There exist, therefore, certain definite tests for the work of the decorative artist. Does the design fit its place and material? Is it in scale with its surroundings and in harmony with itself? Is it fair and lovely in colour? Has it beauty and invention? Has it thought and poetic feeling? These are the demands a decorator has to answer, and by his answer he must stand or fall; but such questions show that the scope of decoration is no mean one.
It must be acknowledged that a mixed exhibition does not easily afford the fairest or completest tests of such qualities. An exhibition is at best a compromise, a convenience, a means of comparison, and to enable work to be shown to the public; but of course is, after all, only really and properly exhibited when it is in the place and position and light for which it was destined. The tests by which to judge a designer's work are only complete then.

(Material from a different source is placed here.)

Simulation summary

Compound  Case  Functional  Remark  Average Born effective charge of Al along the a axis [e]  ⟨Z*_bb⟩ of Al [e]  Average c-axis Born charge of aluminum [e]  Average Born effective charge of Ti along the a axis [e]  ⟨Z*_bb⟩ of Ti [e]  Average c-axis Born charge of titanium [e]
rutile TiO2 with 2 Al_Ti and 1 V_O per 8-f.u. cell  film orientation: (110), biaxial strain: -1%, space group: Cm, configuration: lowest in energy found, axes: ideal rutile cell with a ≤ b  PBEsol on r2SCAN+rVV10 geometries  not checked against measurements  3.43  3.43  3.49  5.13  5.13  6.33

As the stem and branches to the leaves, flowers, and fruit of a tree, so is design to painting. In decoration one cannot exist without the other, as the beauty of a figure depends upon the well-built and well-proportioned skeleton and its mechanism. You cannot separate a house from its plan and foundations. So it is in decoration; often thought of lightly as something trivial and superficial, a merely aimless combination of curves and colours, or a mere réchauffé of the dead languages of art, but really demanding the best thought and capacity of a man; and in the range of its application it is not less comprehensive.
The mural painter is not only a painter, but a poet, historian, dramatist, philosopher. What should we know, how much should we realise, of the ancient world and its life without him, and his brother the architectural sculptor? How would ancient Egypt live without her wall paintings—or Rome, or Pompeii, or Mediæval Italy? How much of beauty as well as of history is contained in the illuminated pages of the books of the Middle Ages!
Some modern essays in mural painting show that the habit of mind and method of work fostered by the production of trifles for the picture market is not favourable to monumental painting. Neither the mood nor the skill, indeed, can be grown like a mushroom; such works as the Sistine Chapel, the Stanzi of Raphael, or the Apartimenti Borgia, are the result of long practice through many centuries, and intimate relationship and harmony in the arts, as well as a certain unity of public sentiment.
The true soil for the growth of the painter in this higher sense is a rich and varied external life: familiarity from early youth with the uses of materials and methods, and the hand facility which comes of close and constant acquaintanceship with the tools of the artist, who sums up and includes in himself other crafts, such as modelling, carving, and the hammering of metal, architectural design, and a knowledge of all the ways man has used to beautify and deck the surroundings and accessories of life to satisfy his delight in beauty.
We know that painting was strictly an applied art in its earlier history, and all through the Middle Ages painters were in close alliance with the other crafts of design, and their work in one craft no doubt reacted on and influenced that in another, while each was kept distinct. At all events, painters like Albert Dürer and Holbein were also masters of design in all ways.
Through the various arts and crafts of the Greek, Mediæval, or Early Renaissance periods, there is evident, from the examples which have come down to us, a certain unity and common character in design, asserting itself through all diverse individualities: each art is kept distinct, with a complete recognition of the capacity and advantages of its own particular method and purpose.
In our age, for various reasons (social, commercial, economic), the specialised and purely pictorial painter is dominant. His aims and methods influence other arts and crafts, but by no means advantageously as a rule; since, unchecked by judicious ideas of design, attempts are made in unsuitable materials to produce so-called realistic force, and superficial and accidental appearances dependent on peculiar qualities of lighting and atmosphere, quite out of place in any other method than painting, or in any place but an easel picture.
From such tendencies, such influences as these, in the matter of applied art and design, we are striving to recover. One of the first results is, perhaps, this apparently artificial distinction between decorative and other painting. But along with this we have painters whose easel pictures are in feeling and treatment quite adaptable as wall and panel decorations, and they are painters who, as a rule, have studied other methods in art, and drawn their inspiration from the mode of Mediæval or Early Renaissance times.